On January 21, 2019, CCI through a common order, approved the acquisition by Reliance Industries Limited (‘RIL’) group companies, namely (i) Jio Futuristic Digital Holdings Private Limited (‘JFDHPL’), Jio Digital Distribution Holdings Private Limited (‘JDDHPL’), and Jio Television Distribution Holdings Private Limited (‘JTDHPL’) (collectively ‘Acquirers 1’) of 65.96% of the expanded equity share capital of Den Networks Limited (‘Den’) (‘Den Transaction’); and (ii) Jio Content Distribution Holding Private Limited (‘JCDHPL’), Jio Internet Distribution Holdings Private Limited (‘JIDHPL’), and Jio Cable and Broadband Holdings Private Limited (‘JCBHPL’) (collectively ‘Acquirers 2’) of 51.34% of the expanded equity share capital of Hathway Cable and Datacom Limited (‘Hathway’) (‘Hathway Transaction’), respectively. (Den Transaction and Hathway Transaction are collectively referred to as the ‘Proposed Combination’). The Proposed Combination would have triggered open offer obligations under the Securities and Exchange Board of India (Substantial Acquisition of Shares and Takeovers) Regulations, 2011 (‘SAST’) in relation to Den, Hathway and two listed entities controlled jointly by Hathway and a third party, i.e., Hathway Bhawani Cabletel and Datacom Limited (‘HBCDL’) and GTPL Hathway Limited (‘GTPL Hathway’). (Den, Hathway, HBCDL, GTPL Hathway are collectively referred to as ‘Targets’. Acquirers 1, Acquirers 2 and the Targets are collectively referred to as the ‘Parties’). [1]

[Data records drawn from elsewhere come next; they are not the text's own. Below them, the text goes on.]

First-principles data

Compound, Space group, Case, Functional, Remark, Result
TaW3, Immm, "(010) surface, 4.5 Å film", GGA-PBEsol, -, γ_surf 3.33 J/m²
monoclinic As4PdPt (001), P21/c, 9.0 Å thick, PET-OMAD-S (machine-learned potential), -, γ_surf 0.97 J/m²
monoclinic Cu2LiSSe3Ta, Cm, -, GGA-PBEsol, -, incompressibility 23 GPa
tetragonal Pd3RuSc4 (110), P4/mmm, 6.8 Å thick, HSE, -, WF 3.85 eV
hexagonal GaIrV (10-10), P-62m, 6.2 Å thick, r²SCAN, -, net magnetization 0.59 μB per atom
Mg5VO6, C2/m, "(010) surface, 4.5 Å film", LDA+U+SOC, doubtful, WF 3.13 eV
CaNi2O5, Pmmn, "(100) surface, 8.9 Å film", HSE, -, EA 3.72 eV
orthorhombic AgSSe2Ta, Cmc21, -, PET-OMAD-S (machine-learned potential), -, enthalpy of formation -0.60 eV/atom
rhombohedral GaMg2O6Pt, R3, "neutral point defect V_O (site 2 of 2), 40-atom supercell", r2SCAN+D3(BJ), -, DOS within ~0.4 eV of E_F 0.368 states/eV per atom
orthorhombic AuNi2Zn, Pmmn, -, r²SCAN, -, DOS within ~0.2 eV of E_F 0.831 states/eV per atom
orthorhombic AlAs3In2, Cmc21, -, GGA-PBEsol, -, atomic volume 26.2 Å^3/atom
orthorhombic Au3Y4Zn, Pmm2, "neutral point defect V_Au (site 2 of 3), 32-atom supercell", r²SCAN, -, DOS within ~0.4 eV of E_F 0.782 states/eV per atom
tetragonal O4SnV, I41md, -, GGA-PBEsol, without LO-TO splitting, maximum zone-center phonon frequency (no LO-TO splitting) 739 cm-1
monoclinic SSb2Te2, Pm, "nanosheet, 2-layer slab", HSE06+D3, doubtful, ionisation energy 5.47 eV
monoclinic CrRu2 (100), C2/m, 9.3 Å thick, HSEsol, doubtful: it includes the strain energy of another functional's geometry, γ_surf 3.22 J/m²
W3RhB3, Cmcm, "neutral B interstitial, 42-atom cell, from the pure elements", PET-OMat-S (machine-learned potential), -, defect formation enthalpy ΔH_f 3.10 eV
Ti2RhN, R-3m, "(11-20) surface, 7.3 Å film", HSE, doubtful: it includes the strain energy of another functional's geometry, γ_surf 2.34 J/m²
hexagonal Ga5Sr, P6/mmm, -, r²SCAN, -, atomic volume 20.9 Å^3/atom
Sr2IrO3, Immm, -, r²SCAN, -, DOS within ~0.2 eV of E_F 0.255 states/eV per atom
orthorhombic Mo2TaW5, Pbam, "neutral point defect V_W (site 3 of 3), 32-atom cell, chemical potentials of the pure elements", r2SCAN+SOC, doubtful: it includes the strain energy of another functional's geometry, defect formation enthalpy ΔH_f 3.87 eV
rhombohedral ordered In0.2Ga0.8P (11-20), R3m, 7.8 Å thick, r²SCAN, doubtful: it includes the strain energy of another functional's geometry, γ_surf 0.81 J/m²
Ru3Rh2CoAl6, Immm, "(001) surface, 12.5 Å film", HSE03, -, calculated band gap 0.00 eV
HfTiAuN, Cmcm, "(001) surface, 6.4 Å film", GGA-PBEsol, -, DOS within ~0.2 eV of E_F 0.624 states/eV per atom
tetragonal Ag4CuZn5 (110), P4/mmm, 4.2 Å thick, GGA-PBEsol, -, γ_surf 1.10 J/m²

First-principles data

r²SCAN run on LaSnGe (space group Cmcm) finished: real part of the relative permittivity at 633 nm = -6.8, imaginary part of the dielectric constant at a wavelength of 633 nm = 18
r²SCAN run on Cu2Ag7 (space group I4/mmm) finished: real part of the relative permittivity at 633 nm = -15, imaginary part of the dielectric constant at a wavelength of 633 nm = 1.6
r2SCAN+rVV10 run on CaInBi2 (space group P4/mmm) finished: real part of the relative permittivity at 633 nm = -17, imaginary part of the dielectric constant at a wavelength of 633 nm = 14
r²SCAN run on Y2Pt6B (space group R-3m) finished: real part of the relative permittivity at 633 nm = 11, imaginary part of the dielectric constant at a wavelength of 633 nm = 30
{"compound": "amorphous SiO₂ with 4.1 OH/nm²", "system": "band of the Si-Cl stretch of Cl bonded to Si (mixed with the skeletal bend at SiH bonded to Cl and two O; one mode per cell) at the reacting site after the step O-SiHCl2* + H2O → O-SiHCl(OH)* + HCl (earlier: SiHCl3 binds at O-H and loses Cl as HCl), slab model with a cell area of 1.5 nm²", "method": "r²SCAN+rVV10", "remark": "one small patch, and a learned potential made the glass; the product may have lower forms; less sure, as it couples to atoms that were held", "contribution of the assigned motion to the band [%]": 68}
{"compound": "clean Si(111)-2×2 with adatoms", "system": "band of the wag of SiH2 bonded to C and Si (mixed with the rock of CH3 bonded to Si; Si-C stretch of CH3 bonded to Si; one mode per cell) at the reacting site after the step SiH3CH3(g) → SiH2CH3* + H* (at an adatom and the nearest rest atom (bare Si and bare Si)), slab model with a cell area of 1.5 nm²", "method": "r²SCAN+rVV10", "remark": "the product may have lower forms", "contribution of the assigned motion to the band [%]": 41}
{"compound": "amorphous Al₂O₃ with 7.2 OH/nm²", "system": "band of the bend of OH bonded to Al (mixed with the Al-O stretch of OH bonded to Al; the higher in wavenumber of 2 such; 2 modes per cell), slab model with a cell area of 1.1 nm²", "method": "r²SCAN+rVV10", "remark": "one small patch, and a learned potential made the glass", "contribution of the assigned motion to the band [%]": 48}
{"compound": "bare β-Si3N4(0001)", "system": "band of the rock of CH3 bonded to C (mixed with the rock of CH2 bonded to C and N; the 4th highest in wavenumber of 4 such; one mode per cell) at the reacting site after the step Hf(NEtMe)4 → Hf(NEtMe)3* + NEtMe*, 1.5 nm² cell", "method": "r²SCAN+rVV10", "remark": "the product may have lower forms", "contribution of the assigned motion to the band [%]": 47}
{"compound": "OH-covered monoclinic HfO₂(1̄11) (2.3 terminal OH nm⁻², 2.3 bridging OH nm⁻²)", "system": "band of the skeletal bend at C bonded to two C and N (mixed with the skeletal bend at CH bonded to two C; the 2nd highest in wavenumber of 4 such; one mode per cell) at the reacting site after the step OH* + aniline → NHPh* + H2O, slab model with a cell area of 1.3 nm²", "method": "r²SCAN+rVV10", "remark": "the product may have lower forms", "contribution of the assigned motion to the band [%]": 36}
{"compound": "hydroxylated cubic bixbyite In₂O₃(111) at a bridging OH coverage of 3.4 per nm²", "system": "band of the skeletal bend at Mo bonded to Cl and three O (mixed with the skeletal bend at In bonded to six O; 3 modes per cell) at the reacting site after the step O-H* + MoO2Cl2 → O-MoO2Cl* + HCl, slab model with a cell area of 1.8 nm²", "method": "r²SCAN+rVV10", "remark": "the product may have lower forms", "contribution of the assigned motion to the band [%]": 55}
{"compound": "H–Ge(100)(2×1) with one Ge–H bond per dimer atom", "system": "band of the torsion of CH3 bonded to N (4 modes per cell) at the reacting site after the step Ge-H* + Hf(NEtMe)4 → Ge-Hf(NEtMe)3* + HNEtMe, slab model with a cell area of 1.3 nm²", "method": "r²SCAN+rVV10", "remark": "the product may have lower forms", "contribution of the assigned motion to the band [%]": 63}
{"compound": "(101̄0) face of AlN whose topmost Al atoms each carry one NH₂ and whose topmost N atoms each carry one H", "system": "band of the rock of NH2 bonded to Al (the higher in wavenumber of 2 such; one mode per cell) at the reacting site after the step N-H* + Hf(NMe2)4 → N-Hf(NMe2)3* + HNMe2, slab model with a cell area of 0.9 nm²", "method": "r²SCAN+rVV10", "remark": "noisy force constants; the product may have lower forms; less sure, as it couples to atoms that were held", "contribution of the assigned motion to the band [%]": 71}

First-principles data

| formula | space group | system | method | remark | highest optical phonon frequency at Γ [cm⁻¹] | expt. |
|---|---|---|---|---|---|---|
| CS14 | No. 166 | - | HSE06+D3 | without LO-TO splitting | 1569 | - |
| PdAuAgIn | No. 119 | -2.4% biaxial strain in the (100) plane | GGA-PBEsol | without LO-TO splitting | 179 | - |
| CdZn3W4O16 | No. 3 | on the lattice of MgZn3W4O16 | r²SCAN | without LO-TO splitting | 923 | - |
| InGa4P3As2 | R3m | +1.5% uniaxial strain along [11-20], other dimensions held | HSE | without LO-TO splitting | 380 | - |
| In2Ga2PAs3 | No. 156 | at 4 GPa | r²SCAN | without LO-TO splitting | 350 | - |
| Hf4P | No. 221 | - | GGA-PBEsol | without LO-TO splitting | 506 | - |
| InAl3P2As2 | No. 115 | +1% uniaxial strain along [110] | GGA-PBEsol | without LO-TO splitting | 415 | - |
| Ta3Nb5Pt2 | No. 38 | +3.6% shear strain between [010] and [100] | PET-MAD-S 1.6 (machine-learned potential) | without LO-TO splitting | 230 | - |
| WTi3C4 | Amm2 | - | GGA-PBEsol | without LO-TO splitting | 764 | - |
| Ca2AuCu | No. 123 | - | GGA-PBEsol | without LO-TO splitting | 205 | - |
| TiBiS2 | No. 187 | +1.8% shear strain between [11-20] and [0001] | GGA-PBEsol | without LO-TO splitting | 411 | - |
| GeHf3C3Sn | Pmm2 | - | rVV10 | without LO-TO splitting | 652 | - |
| Sc2Co3Al | No. 166 | - | HSE | doubtful: it relaxed to a cell whose proportions differ from the given one's by over 8%; without LO-TO splitting | 459 | - |
| β-gallium oxide | - | -1.5% biaxial strain in the (010) plane | r²SCAN | without LO-TO splitting | 786 | unstrained Ga2O3 (monoclinic beta, C2/m): highest zone-centre phonon = 766.7 cm⁻¹ (single crystal, 300 K, Raman scattering) |
| Li2Be2PSb | No. 99 | - | GGA-PBEsol | without LO-TO splitting | 546 | - |
| α-platinum dioxide | No. 164 | - | LDA | without LO-TO splitting | 580 | highest zone-centre phonon = 560 cm⁻¹ (α, Eg, highest of Raman-active modes only, Raman scattering) |
| Sr3Ag2Mg2P4 | No. 164 | -2% biaxial strain in the (10-10) plane | r²SCAN | without LO-TO splitting | 356 | - |
| Cs3TeO4H | No. 215 | - | HSE | without LO-TO splitting | 802 | - |
| MoCo2Au2 | No. 164 | - | SevenNet-l3i5 (machine-learned potential) | without LO-TO splitting | 226 | - |
| CdN6 | No. 5 | +1.2% uniaxial strain along [100] | r²SCAN | without LO-TO splitting | 2186 | - |
| HgBeC4N4S4 | I-4 | - | r²SCAN | without LO-TO splitting | 2239 | - |
| Nb2SnSe6 | No. 164 | - | rev-vdW-DF2 | without LO-TO splitting | 278 | - |
| 1T-vanadium ditelluride | No. 164 | +4.5% shear strain between [1-100] and [11-20] | HSE06+D3(BJ) | without LO-TO splitting | 290 | - |
| cadmium selenide | No. 160 | -3% uniaxial strain along [1-100] | HSE | without LO-TO splitting | 201 | - |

Acquirers 1 and 2 have been recently incorporated and belong to the RIL group. RIL group is broadly engaged in the business of hydrocarbon exploration and production, petroleum refining and marketing, petrochemicals, retail, telecommunications, broadcasting and content creation. Den and Hathway are both registered Multi-system Operators (‘MSO’) under the Cable Television Networks (Regulation) Act, 1995 and categorized as national MSOs by the Telecom Regulatory Authority of India (‘TRAI’). Additionally, both Den and Hathway also provide broadband internet services (‘BIS’), and supply advertising airtime on server based local cable television channels. Further, Den also supplies audio-visual (‘AV’) content (retail) through its online complementary streaming application i.e., ‘Den TV+’ to its cable television subscribers, whereas Hathway supplies server based local cable television channels.

Horizontal Overlaps

Based on the overlapping business activities of the Parties, CCI identified the following relevant market(s)/segment(s) (‘Relevant Market’/ or ‘Segment’ as the case may be) for the purposes of its assessment. However, CCI did not define the exact market definition, since the Proposed Combination would not have led to any AAEC in India. CCI analysed the competitive scenario in each Relevant Market/Segment for AAEC as follows:

i.       Aggregation and distribution of broadcast TV channels to homes through cable TV and direct-to-home (‘DTH’) services: At the outset, CCI excluded Internet Protocol Television (‘IPTV’) and Headend in the Sky (‘HITS’) from its assessment, given that these are nascent technologies, with minimal TV household penetration. Further, CCI observed that cable TV and DTH services may be viewed at par with each other given their; (i) nearly similar pricing (pursuant to digitization of cable TV and provision for cable TV services on a pan-India basis because of national MSOs); (ii) similar end use and quality of services; and (iii) TRAI regulations treat the two to be par with each other. In terms of the geographic scope of this market, CCI considered it to be pan-India, given that both cable TV as well as DTH service providers can operate nationwide. This is in contrast to CCI’s decisional practice of distinguishing between DTH services and cable TV services based on different inter alia packaging, pricing, infrastructure requirements, and the fact that MSOs operate locally state-wise and DTH service providers have a pan-India presence.[2]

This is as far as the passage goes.